**Exercise instructions:**
(a) Which three section headings appear in the text on models of addition, after the words "Let me know what you think in the comments"? List them in order.
(b) In the text on models of addition, what does J2 look at for a moment before saying "that's 7!"?

**Source extract:**
-=-=-=-=-
M: That's not surprising. Has he started learning multiplication in school?
J1: Actually, he's not so good at addition either. [Friends Y and Z] also don't really understand addition.
D: Great, so maybe you can help them. Is there a picture you can draw that shows how you think about addition? For example, 4+3?
J2: (looks at his fingers for a moment) that's 7! (exclamation, not factorial)
D: So what does that mean, when you add?
J1: (making a big gesture with his arms) Gathering things together, collecting them.
D: Are there other models of addition that you know? Other things you do where you need to add?
J2: counting, then counting some more
. . . tbc

So, how many models of addition have your kids seen? How many are there? Let me know what you think in the comments.

Repeated Counting

For a hobbyist counter, like J3, this activity is an excuse to count up to 20.  Twenty? Well
5 fingers + 5 almonds + 5 fingers + 5 almonds = 10 fingers + 10 almonds = 20 etwas.

My argument is that the fingers and almonds aren't really being combined, they are all serving as objects for counting, then counting some more.

Grouping Together
On the 4 different stems, we see 1 longan, 2 longan, 3 longan, and 4 longan. How many ลําไย are there all together?

I'm calling this distinct from repeated counting because the 10 ลําไย do make a coherent collection all together in a fruit bowl, while their separation into 4 subsets probably won't be relevant for their future destiny and, in fact wasn't relevant to why they came to our table (they were all bundled together in a cluster).

Forward Movement
You've seen this game before: roll the dice and move your fierce dinosaur closer to the finish. A number line gives you a similar model, with the benefit of fractional steps, but I liked the fact that the motion is only sequential by convention here.
-=-=-=-=-
**Entries supplied:**
Computed values

| formula | space group | theory | aggregate shear-wave velocity VS [km s⁻¹] | Debye characteristic temperature from elastic data [K] | experiment |
|---|---|---|---|---|---|
| silicon-XII | - | Tersoff (force field) | 3.954 | 500.5 | Si (Fd-3m): transverse speed of sound = 5.5 km/s, Debye temperature = 640 K (bulk value) |
| Al4 As1 P2 Sb1 | R3m | DFT-PBE | 3.491 | 402.3 | - |
| rutile nickel fluoride | - | DFT-r2SCAN | 2.967 | 446.6 | transverse speed of sound = 3.088 km/s (rutile, 300 K, isotropic Hill average from single-crystal elastic constants, ultrasonic pulse), Debye temperature = 461.9 K (rutile, 300 K, from elastic constants, from Hill average sound velocities at room temperature, ultrasonic pulse) |
| Al2 In1 N3 | Cmc21 | DFT-PBE | 4.460 | 642.0 | - |
| Al5 Ga1 N6 | R3 | DFT-PBE | 5.657 | 844.8 | - |
| marcasite-type osmium diphosphide | Pnnm | DFT-r2SCAN | 4.273 | 571.9 | - |
| Al1 Ga1 P1 Sb1 | Pmm2 | rev-vdW-DF2 | 2.955 | 335.0 | - |
| ordered Si0.5Sn0.5 | F-43m | DFT (LDA) | 2.961 | 327.1 | - |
{"formula": "CaMg2Br6", "case": "sheet", "xc": "DFT-r2SCAN", "ionization potential (IP) [eV]": 7.8}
Computed values

Calculations on cubic Cl6 Cs2 Rh1 in Fm3̄m with r2SCAN+rVV10 yield a formation energy per atom of -1.6 eV per atom.
With r²SCAN, we obtain for cubic Al3 Fe5 in Im3̄m a formation energy per atom of -0.1 eV per atom.
Calculations on monoclinic La3 Sn1 Te2 in C2/c with r2SCAN+rVV10 yield a formation energy per atom of -1.6 eV per atom.
With r²SCAN, we obtain for orthorhombic Cr5 Ru1 Ta6 in Immm a formation energy per atom of -0.1 eV per atom.
Calculations on tetragonal Hf1 In4 Mg3 in I4/mmm with r²SCAN yield a formation energy per atom of -0.1 eV per atom.
Calculations on tetragonal Cs1 Eu2 K1 Sb2 in P4mm with r2SCAN+rVV10 yield a formation energy per atom of -0.9 eV per atom.
With r2SCAN+rVV10, we obtain for rhombohedral As1 Li1 Na1 Rb1 in R3m a formation energy per atom of -0.6 eV per atom.
Calculations on tetragonal Fe1 Mo1 Ni14 in P4/mmm with r²SCAN yield a formation energy per atom of 0.0 eV per atom.
Calculations on orthorhombic Ag1 Au2 Ba1 In3 Y2 in Amm2 with r²SCAN yield a formation energy per atom of -0.6 eV per atom.
With r2SCAN+rVV10, we obtain for CH6N2 in P21/c a formation energy per atom of -0.1 eV per atom.
Calculations on rhombohedral Mn1 Sc2 Zn16 in R3m with r²SCAN yield a formation energy per atom of -0.2 eV per atom.
Calculations on orthorhombic S2 Sb1 Sr4 in Cmcm with r2SCAN+rVV10 yield a formation energy per atom of -1.8 eV per atom.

{"formula": "amorphous InGaZnO4 of low density (5.53 g/cm³)", "case": "O atom (bonded to 2 Ga and 1 Zn at 1.83 to 1.97 Å), defect-free, quenched sample 4", "xc": "LAK on r2SCAN geometries", "remark": "such values missed their lab check; a learned potential made the glass", "¹⁷O NMR quadrupolar coupling parameter C_Q [MHz]": -4.70}
{"formula": "non-crystalline SiO2 with 4.1 surface OH groups per square nanometer", "case": "reaction O-[C2H6ClSi]* + HfCl4 → O-HfCl3* + [C2H6ClSi]Cl at a full inhibitor layer of dichlorodimethylsilane (bound by SiMe2Cl2 + H* → SiC2H6Cl* + HCl; 2.8 per nm²), surface cell area 1.45 nm², p = 10 Pa", "xc": "transition-state theory on rev-vdW-DF2//r2SCAN+rVV10", "remark": "not checked against measurements; one patch of a glass that a learned potential made; the slab has a lower form; with estimated vibrations", "log10(k/s⁻¹) from the adsorbed state at 250 °C": -5.6}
Compound & Space group & Functional & Remark & Maximum effective mass of holes over all directions with the HSE06 hybrid functional [m_e] \\
\hline
rhombohedral YOF & R$\bar{3}$m, #166 & HSE06 & or more & 50 \\
KPd$_2$O$_3$ & R$\bar{3}$m, #166 & HSE06 & or more & 50 \\
AgZnInSe$_3$ & Cm, #8 & HSE06 & or more & 50 \\
inverse spinel Zn2SnO4 & Imma & HSE06 & or more & 50 \\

Computed values

compound	system	theory	remark	result
gas-phase dissociative ionization e⁻ + CH2=C=O → CHCO⁺ + H + 2 e⁻	parent molecule: ketene	PBE0-D3(BJ)//ωB97X-D3(BJ)	-	thermodynamic energy threshold E_thr at 0 K 14.24 eV
polar orthorhombic (Pca21) HfO2 with Si on 3.12% of the cation sites and uncompensated vacancies on 1.56% of the O sites	stress-free, one quasi-random Hf31SiO63 cell, single domain, axis 1 the long one and 3 along the polarization as counted from fluorite	r²SCAN	not checked against measurements	33 component of the piezoelectric strain tensor d -2.2 pm/V; 31 component of the piezoelectric strain tensor d -3.8 pm/V; 32 component of the piezoelectric strain tensor d -0.9 pm/V; 15 component of the piezoelectric strain tensor d -4.0 pm/V; 24 component of the piezoelectric strain tensor d 10.5 pm/V; effective piezoelectric coefficient d33,f of a clamped film along c -3.52 pm/V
Compound	Case	Method	Remark	Quadrupole coupling C_Q of ¹⁷O [MHz]	Field-gradient asymmetry η
amorphous InGaZnO4 (cooled at 270 K/ps)	O atom (bonded to 1 Ga and 3 Zn at 1.87 to 2.12 Å), defect-free, quenched sample 3	DFT-r2SCAN	such values missed their lab check; a learned potential made the glass	2.03	0.60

[PET-OMat-S (machine-learned potential)] Mg4PdZn2 (R-3m): formation energy = -0.25 eV atom⁻¹
[rVV10] Al2S2Se (C2/m): volume per atom = 22.1 Å³ per atom
[r2SCAN+rVV10] La2NiSn4(110) surface (Amm2), 6.4 Å thick (remark: doubtful: it includes the strain energy of another functional's geometry): surface formation energy = 1.01 J m⁻²
[HISS+SOC] Pb2HgS3 (C2/m): CBM effective mass = 0.23 m_0
[MACE-MPA-0 (machine-learned potential)] Na3N (Pm-3m): volume per atom = 26.9 Å³ per atom [measured: volume = 26.37 Å³/atom (293 K, diffraction)]
[HISS] Hf2TiIrO8(100) surface (Cmm2), 10.0 Å thick (remark: doubtful: it includes the strain energy of another functional's geometry): surface formation energy = 1.53 J m⁻²
[LAK] HfSnS2Se2 (C2/m), Cl substituting for S (next to 3 Sn), 1 of 8 replaced (remark: doubtful: it includes the strain energy of another functional's geometry): energy of substitution = -0.32 eV
[r2SCAN] V4Pt5Au(101) surface (P4/mmm), 10.7 Å thick (remark: doubtful): work function = 4.49 eV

DFT results

orthorhombic ordered SrMg0.25Zn0.75 (space group Pmm2), Y dopant on a Sr site (Y_Sr) (next to 2 Mg and 5 Zn), 1 of 16 replaced / HSE06 / density of states within about 0.4 eV of the Fermi level 0.739 states/eV per atom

[DFT (PBEsol)] (1 0 0) NiRhLaSi2 surface [No. 119], 4.1 Å thick: surface energy σ = 1.66 J/m^2
[PET-OMAD-S (machine-learned potential)] (1 1 0) GaIr2Ti8 surface [No. 12], 4.1 Å thick: surface energy σ = 2.15 J/m^2
[LAK] MoZrSe3Te [No. 156], point defect S_Se (site 3 of 3), substituted fraction x = 1/12: DOS near EF (about ±0.4 eV) = 0.350 states/eV per atom
[hybrid DFT (HSE06)] TiIrGe [P-6m2], (11-20) surface, 8.5 Å film: DOS near EF (about ±0.2 eV) = 0.764 states/eV per atom
[DFT (r2SCAN)] ordered Hf0.5Zr0.5N [No. 59], neutral point defect V_Zr, 32 atoms/cell: DOS near EF (about ±0.4 eV) = 0.259 states/eV per atom
[HSE06+D3(BJ)] VSn2S5Se [Cm]: net magnetization = 0.11 Bohr magnetons per atom
[DFT (r2SCAN)] (1 0 0) Ni6RhW surface [No. 139], 3.6 Å thick (remark: doubtful): work function φ = 4.87 eV
[DFT (PBEsol)] (1 1 0) Hf3Se surface [No. 82], 15.3 Å thick: theoretical band-gap energy = 0.00 eV
[DFT (r2SCAN)] TiHfCdO5 [No. 36] (remark: doubtful): mh* (harmonic average over directions) = 4.692 m_e
[r2SCAN+D3(BJ)] AgC4N3 [Ima2], Pt substituting for Ag, 1 in 6: energy of substitution = 1.19 eV
[DFT (PBEsol)] β-MoB2 [R-3m]: DOS near EF (about ±0.4 eV) = 0.291 states/eV per atom
[DFT (LDA)] Ag2SrTe2 [No. 139]: electron effective mass m* = 0.19 m_e
[r2SCANh] CsLi2BaBr5 [P4/mmm]: theoretical width of the largest electronic gap close to EF = 5.460 eV, theoretical occupied-unoccupied gap = 5.460 eV
[HSEsol+SOC] (0 1 0) BiLuO4 surface [No. 15], 5.5 Å thick (remark: doubtful: it includes the strain energy of another functional's geometry): surface energy σ = 1.32 J/m^2
[r2SCAN+D4] AuCa2O2Br [No. 166]: mean atomic volume = 19.6 Å3/atom
[HSEsol] Cs2Se2O5 [P1]: theoretical width of the largest electronic gap close to EF = 5.123 eV, theoretical occupied-unoccupied gap = 5.123 eV
[rev-vdW-DF2] PdMg3, (11-20) thin film, around 12 Å in thickness (remark: doubtful): DOS near EF (about ±0.2 eV) = 0.521 states/eV per atom
[r2SCAN+rVV10] famatinite Cu3SbS4 [No. 121], point defect Te_Cu (site 1 of 2), substituted fraction x = 1/12: DOS near EF (about ±0.4 eV) = 0.318 states/eV per atom
[hybrid DFT (HSE06)] RhZnYGe2 [No. 119]: theoretical band-gap energy = 0.00 eV
[r2SCAN+rVV10] TlHCl2 [No. 11], 2D sheet, 3L (remark: doubtful): thickness between the outermost atoms = 28.99 Å, mean spacing of neighbouring layers = 10.17 Å
[DFT (LDA)] In2Al3N5 [C2], neutral N vacancy (next to 3 Al and 1 In), 30-atom cell, from the pure elements (remark: doubtful: it includes the strain energy of another functional's geometry): formation energy E_f = 5.24 eV
[r2SCAN+D3(BJ)] In3Se4 [R-3m], Ag substituting for In (3-fold site), 1 in 12: DOS near EF (about ±0.4 eV) = 0.160 states/eV per atom
[r2SCAN+D3(BJ)-ATM] Nb4AlGeC2 [P-6m2]: E_f = -0.62 eV/atom
[MACE-MPA-0 (machine-learned potential)] ordered In1.5Al0.5O3 [No. 187], point defect P_O (next to 4 In), substituted fraction x = 1/18: energy of substitution = 4.09 eV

At the transition-state theory on rev-vdW-DF2//r2SCAN+rVV10 level, the reaction O-H* + RuCpEt(CO)2 → O-RuEt(CO)2* + CpH (RuCpEt(CO)2 = dicarbonyl(cyclopentadienyl)(ethyl)ruthenium) at a full inhibitor layer of (dimethylamino)trimethylsilane (bound by SiMe3(NMe2) + H* → SiC3H9* + C2H7N; 2.8 per nm²), less one molecule per cell, on amorphous SiO₂ with 4.1×10¹⁴ OH/cm² (lateral cell area 1.45 nm², under 10 Pa of gas) (remark: not checked against measurements; one patch of a glass that a learned potential made; the slab has a lower form; with estimated vibrations) shows a Arrhenius activation energy of the reaction from the adsorbed state (250 °C) of 1.76 eV, a log10 of the rate constant of the reaction from the adsorbed state in s⁻¹ (250 °C) of -4.4, a log10 of the reverse rate constant in s⁻¹ (250 °C) of 9.6, a Arrhenius activation energy of desorption of the gaseous product (250 °C) of 0.73 eV, a log10 of the rate constant of desorption of the gaseous product in s⁻¹ (250 °C) of 9.5 and a log10 of the reaction probability per collision (250 °C) of -17.3.

At the transition-state theory on HSE06-D3(BJ)//r2SCAN+rVV10 level, the reaction MoF6 → MoF5* + F* at a full inhibitor layer of acetic acid (bound by AcOH + NH2* → C2H3O2* + NH3; 4.3 per nm²), less one molecule per cell, on amorphous Si₃N₄, surface groups: 4.3 NH₂/nm² + 4.3 NH/nm² (lateral cell area 1.16 nm², under 10 Pa of gas) (remark: not checked against measurements; its edge-sharing tetrahedra may be unusually reactive; one patch of a glass that a learned potential made; the slab has a lower form; with estimated vibrations) shows a Arrhenius activation energy of the reaction from the adsorbed state (400 °C) of 0.60 eV, a log10 of the rate constant of the reaction from the adsorbed state in s⁻¹ (400 °C) of 8.2, a log10 of the reverse rate constant in s⁻¹ (400 °C) of 5.3 and a log10 of the forward rate per site in s⁻¹, ignoring the reverse reaction (400 °C) of 0.1.

At the transition-state theory on optB88-vdW//r2SCAN+rVV10 level, the reaction HfCpCl3 → Hf(C5H5)Cl2* + Cl* (HfCpCl3 = trichloro(cyclopentadienyl)hafnium) at a full inhibitor layer of (dimethylamino)trimethylsilane (bound by SiMe3(NMe2) → SiC5H14N* + ½ H2; 1.9 per nm²) on bare Ru(0001) (1.57 nm² cell, gas at 10 Pa) (remark: not checked against measurements; from a constrained structure, not a true saddle; the inhibitors move aside, over an unknown barrier; the top may be a constrained point on the way into the layer; with estimated vibrations) shows a Arrhenius activation energy of the reaction from the adsorbed state (250 °C) of 0.40 eV, a log10 of the rate constant of the reaction from the adsorbed state in s⁻¹ (250 °C) of 8.2, a log10 of the reverse rate constant in s⁻¹ (250 °C) of 4.1 and a log10 of the forward rate per site in s⁻¹, ignoring the reverse reaction (250 °C) of -0.4.

At the transition-state theory on optB88-vdW//r2SCAN+rVV10 level, the reaction C4H4N* + H2O → pyrrole + OH* at a full inhibitor layer of pyrrole (bound by pyrrole → C4H4N* + ½ H2; 4.0 per nm²) on bare Cu(111) (1.48 nm² cell, gas at 10 Pa) (remark: r2SCAN+rVV10 missed its lab check on layers' densities and losses; includes a rearrangement of the surface) shows a Arrhenius activation energy of the reaction from the adsorbed state (250 °C) of 0.13 eV and a log10 of the rate constant of the reaction from the adsorbed state in s⁻¹ (250 °C) of 11.9.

DFT results

Formula; System; Method; Remark; Thermochemical onset at 0 K [eV]
the gas-phase dissociative ionization e⁻ + MoO2ClI → MoOClI + O⁺ + 2 e⁻; -; B2GP-PLYP-D3(BJ)//ωB97X-D3(BJ); not checked against measurements; 20.06
CF₃CH₂ + H⁺ + 2e⁻ channel in the electron ionization of gas-phase CH₃CF₃; parent molecule: 1,1,1-trifluoroethane; r2SCAN-D4//ωB97X-D3(BJ); -; 17.88
loss of Br⁻ from CoBr₃ on gas-phase electron attachment to leave neutral CoBr₂; -; r2SCAN-D4//ωB97X-D3(BJ); not checked against measurements; -1.23
electron-induced dipolar dissociation of gaseous InHBr₂ into H⁻ and InBr₂⁺; -; CCSD(T)//ωB97X-D3(BJ); not checked against measurements; 9.89
the gas-phase dissociative electron attachment e⁻ + FeMe2 → FeMe⁻ + CH3; -; r2SCAN-D4//ωB97X-D3(BJ); not checked against measurements; 1.46
the gas-phase dissociative ionization e⁻ + RhF2(NH2) → RhF2 + NH2⁺ + 2 e⁻; -; r2SCAN-D4//ωB97X-D3(BJ); "not checked against measurements; a ground state's spin is unsure"; 13.28
CO⁺ + Au⁻ ion-pair channel in gas-phase electron–Au(CO) collisions; -; CCSD(T)//ωB97X-D3(BJ); not checked against measurements; 12.26
gas-phase dissociative ionization e⁻ + Mo(OEt) → Mo⁺ + OEt + 2 e⁻; -; r2SCAN-D4//ωB97X-D3(BJ); "not checked against measurements; a structure keeps a stray imaginary mode"; 10.38
the gas-phase ion-pair formation e⁻ + BH(OH)2 → BH(OH)⁺ + OH⁻ + e⁻; -; ωB97M-V//ωB97X-D3(BJ); not checked against measurements; 11.52
gas-phase dissociative electron attachment e⁻ + GaH(OEt) → GaH + OEt⁻; -; r2SCAN-D4//ωB97X-D3(BJ); not checked against measurements; 0.89
electron-induced dipolar dissociation of gaseous SbHCl₂ into H⁻ and SbCl₂⁺; -; ωB97M-V//ωB97X-D3(BJ); not checked against measurements; 10.14
gas-phase dissociative ionization e⁻ + BH2(tBu) → BH2 + tBu⁺ + 2 e⁻; -; r2SCAN-D4//ωB97X-D3(BJ); not checked against measurements; 10.47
| crystal | symmetry | functional | result |
|---|---|---|---|
| HoCoSi2 | Cmcm | r2SCAN | Ho 5d PDOS at EF (states/eV/Ho atom) 0.47; Co 3d PDOS at EF (states/eV/Co atom) 0.67; Si 3p PDOS at EF (states/eV/Si atom) 0.20 |
| CsBa2Mn2H11 | I4/mmm, tetragonal | r2SCAN | real relative permittivity (n² − k²) at 633 nm 2.2; dielectric loss factor ε″ at 633 nm wavelength 1.7 |
| Cs2KCuF6 | Fm-3m, cubic | r2SCAN | number of electrons in occupied 2p states per F atom 5.7; fluorine 2p band centre (filled states only, valence band top at zero) -1.48 eV |
| Sc2AgZn16 | R3m, rhombohedral | r2SCAN | intraband plasma frequency 3.74 eV; Fermi-surface rms average of vF 5.18 ×10⁵ m/s; ρ0λ product 20.0 ×10⁻¹⁶ Ω m²; smallest principal plasma frequency 3.71 eV; maximum plasma frequency 3.75 eV; ρλ product along the best axis 19.3 ×10⁻¹⁶ Ω m² |
| Ba2Au6InAl | C2/m, monoclinic | r2SCAN | intraband plasma frequency 3.50 eV; Fermi-surface rms average of vF 5.79 ×10⁵ m/s; ρ0λ product 24.7 ×10⁻¹⁶ Ω m²; smallest principal plasma frequency 3.01 eV; maximum plasma frequency 3.75 eV; ρλ product along the best axis 22.0 ×10⁻¹⁶ Ω m² |
| NaMn(SCN)3·3H2O | P-3 | HSE06 | calculated direct gap Eg^dir 4.38 eV |
| Tl2PdF6 | P-3m1, trigonal | r2SCAN | ∂Eg/∂p -86.8 meV/GPa; calculated volumetric deformation potential of the energy gap 2.74 eV; calculated rate of change of the minimum vertical gap with the natural logarithm of volume 2.72 eV; hydrostatic bulk modulus 31.6 GPa |
| InCrCl2F | P4/mmm, tetragonal | HSE06 | calculated bandgap energy 1.37 eV |
| Sc3Cu2Ga3 | Cmcm | r2SCAN | C44 61.7 GPa; C55 68.9 GPa; C66 59.4 GPa |
| Na2MgGeBr6 | R3, rhombohedral | r2SCAN+rVV10 | magnitude of the Ge quadrupole coupling constant 0.131 MHz; highest Ge NQR frequency 0.022 MHz |
| CsUI6 | R-3 | r2SCAN+U | number of electrons in occupied 5p states per Cs atom 6.0; cesium 5p band centre (filled states only, valence band top at zero) -7.57 eV; number of electrons in occupied 6d states per U atom 2.7; number of electrons in occupied 5f states per U atom 2.8; uranium 5f band centre (filled states only, valence band top at zero) -0.91 eV; number of electrons in occupied 5p states per I atom 5.2 |
| Ca2SnS3 | P-3m1, trigonal | r2SCAN | effective hole mass parallel to the ab plane 0.79 mₑ; hole effective mass along the c axis 0.35 mₑ |
| Zr3NbIn2 | Cmmm, orthorhombic | r2SCAN | formation energy per atom -0.29 eV per atom |
| Na4Tl3CoO8 | R-3m, rhombohedral | r2SCAN shifted to the HSE06 gap | refractive index extrapolated to infinite wavelength 2.17; high-frequency dielectric constant ε∞ 4.70; index of refraction n for 589 nm light 2.29; optical birefringence (λ → ∞) 0.221; birefringence (λ = 589 nm) 0.278; threshold energy for direct absorption of 1 per micrometer 2.60 eV |
| Y2RuPdAl4 | Amm2, orthorhombic | r2SCAN | electric field gradient Vzz at Ru 5.61 ×10²¹ V/m²; Ru-site field-gradient asymmetry parameter 0.29; magnitude of the Ru quadrupole coupling constant 62.4 MHz; highest Ru NQR frequency 18.4 MHz; electric field gradient Vzz at Pd -4.43 ×10²¹ V/m²; Pd-site field-gradient asymmetry parameter 0.72 |
| Nb3VMo8 | Immm, orthorhombic | r2SCAN | number of electrons in occupied 4d states per Nb atom 4.2; centroid of the occupied Nb 4d PDOS (EF = 0) -2.44 eV; number of electrons in occupied 3d states per V atom 3.8; centroid of the occupied V 3d PDOS (EF = 0) -1.73 eV; number of electrons in occupied 4d states per Mo atom 5.2; centroid of the occupied Mo 4d PDOS (EF = 0) -2.48 eV |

First-principles data

Within r²SCAN+U, the (110) surface of SrFe3(PO4)3 (Imma) (ending in half a plane of Fe over O) is found to have an outward displacement of the outermost Fe atoms relative to the slab centre of -0.60 Å.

Computed values

According to DFT-PBEsol, monoclinic AgScBaSe3 in P21/m has a mean atomic volume of 24.9 Å^3/atom.

At the PET-OMat-S (machine-learned potential) level, monoclinic Zn5Au in P21/m (-2.25% (010) biaxial strain) shows a strain energy E_s of 4.016 meV per atom and a mean in-plane normal stress in the tension-positive convention of -1.858 GPa.

At the r2SCAN+SOC level, tetragonal CuIrTi2Hf2 in P4/mmm (-3.6% (001) biaxial strain) shows a mean atomic volume of 16.4 Å^3/atom.

At the DFT-PBEsol level, Au2CuPd7Sn2 in Cm shows a DOS near E_F (about ±0.4 eV) of 0.427 states/eV per atom.

At the GW (G0W0 from r2SCAN) level, triclinic MnC18N5H16O4 in P-1 shows a calculated band-gap energy of 3.35 eV.

At the DFT-PBEsol level, monoclinic ordered LiSrAs0.75P0.25 in Pm (at 3 gigapascals) shows a mean atomic volume of 20.8 Å^3/atom.

According to DFT-PBEsol, cubic GaInHf6N in F-43m has an E_form of -0.59 eV/atom.

According to hybrid DFT (HSE06), orthorhombic Mn2LaSiN in Cmcm (-0.75% uniaxial strain parallel to [100]) (remark: doubtful: the gap is so narrow that the bands may be crossed or inverted) has a calculated minimum direct band gap of 0.138 eV.

According to DFT (LDA), monoclinic AlNiPt2Co2 in C2/m (parallel spins) has a mean atomic volume of 12.2 Å^3/atom.

According to PET-OMat-S (machine-learned potential), tetragonal Co4WNb5 in P4/mmm (uniaxial strain ∥ [001]: +1.5%, transverse dimensions constant) (remark: doubtful: it relaxed to a cell whose proportions differ from the given one's by over 8%) has a strain energy E_s of 2.211 meV per atom and a uniaxial tensile stress (negative in compression) of 3.118 GPa.

According to DFT (r2SCAN), tetragonal Mo4Ti3 in I4/mmm has a DOS near E_F (about ±0.2 eV) of 0.995 states/eV per atom.

According to DFT (r2SCAN), In4GaAs4P in R3m has a mean atomic volume of 26.8 Å^3/atom.

At the MACE-MPA-0 (machine-learned potential) level, rhombohedral Nb3HfC3Si in R3m shows a mean atomic volume of 13.1 Å^3/atom.

According to PET-OMAD-S (machine-learned potential), monoclinic Ga2In2Au7 in C2/m (-1.5% (001) biaxial strain) has a mean atomic volume of 19.2 Å^3/atom.

At the r2SCAN+rVV10 level, tetragonal TaBa2O4 in I4/mmm (uniaxial strain ∥ [001]: +1.6%, transverse dimensions constant) shows a DOS near E_F (about ±0.2 eV) of 0.306 states/eV per atom, a strain energy E_s of 2.719 meV per atom and a uniaxial tensile stress (negative in compression) of 3.154 GPa.

At the SevenNet-l3i5 (machine-learned potential) level, monoclinic NiZr2GeSi in C2/m (-1.2% (001) biaxial strain) shows a strain energy E_s of 3.731 meV per atom and a mean in-plane normal stress in the tension-positive convention of -3.050 GPa.

According to DFT-PBEsol, orthorhombic Sn2CoCu4Ag in Pmm2 (+1% (010) biaxial strain) has a mean atomic volume of 14.4 Å^3/atom.

According to GW (G0W0 from HSE06), rhombohedral GeCl3 in R-3 (at 3 gigapascals) has a calculated band-gap energy of 6.76 eV.

At the DFT (r2SCAN) level, trigonal MgNaSbI6 in P312 shows a C33 of 20.66 GPa, a C44 of 5.49 GPa, a polycrystalline Poisson's ratio ν (Hill average) of 0.299, a longitudinal wave speed c_L in a polycrystal of 2.413 km s⁻¹, a speed of sound (shear waves, polycrystal) of 1.291 km s⁻¹ and a θ_D from the mean sound velocity of 126.2 K.

According to DFT (r2SCAN), hexagonal FeV3Sc2 in P63/mmc (remark: doubtful: the cell is unstable against strain in DFT) has a C11 of 170.0 GPa, a C12 of 119.1 GPa, a C13 of 110.9 GPa, a C33 of 155.9 GPa and a C44 of -271.4 GPa.

At the r2SCAN50 level, rhombohedral GaHgSbTe in R3m shows a mean atomic volume of 30.5 Å^3/atom.

According to DFT (r2SCAN), orthorhombic Ce4Pt3GeIn2 in Amm2 has a lowest zone-center optical phonon frequency (negative if imaginary) of 56.24 1/cm.

According to DFT-PBEsol, ZnPbHg6Te8 in Pm has an E_form of -0.14 eV/atom.

At the MS1 level, ScZr2NbC4 in P-1 (remark: doubtful: it includes the strain energy of another functional's geometry) shows an E_form of -0.75 eV/atom.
-=-=-=-=-
**Solutions:**
(a)
- Repeated Counting
- Grouping Together
- Forward Movement

(b) His fingers.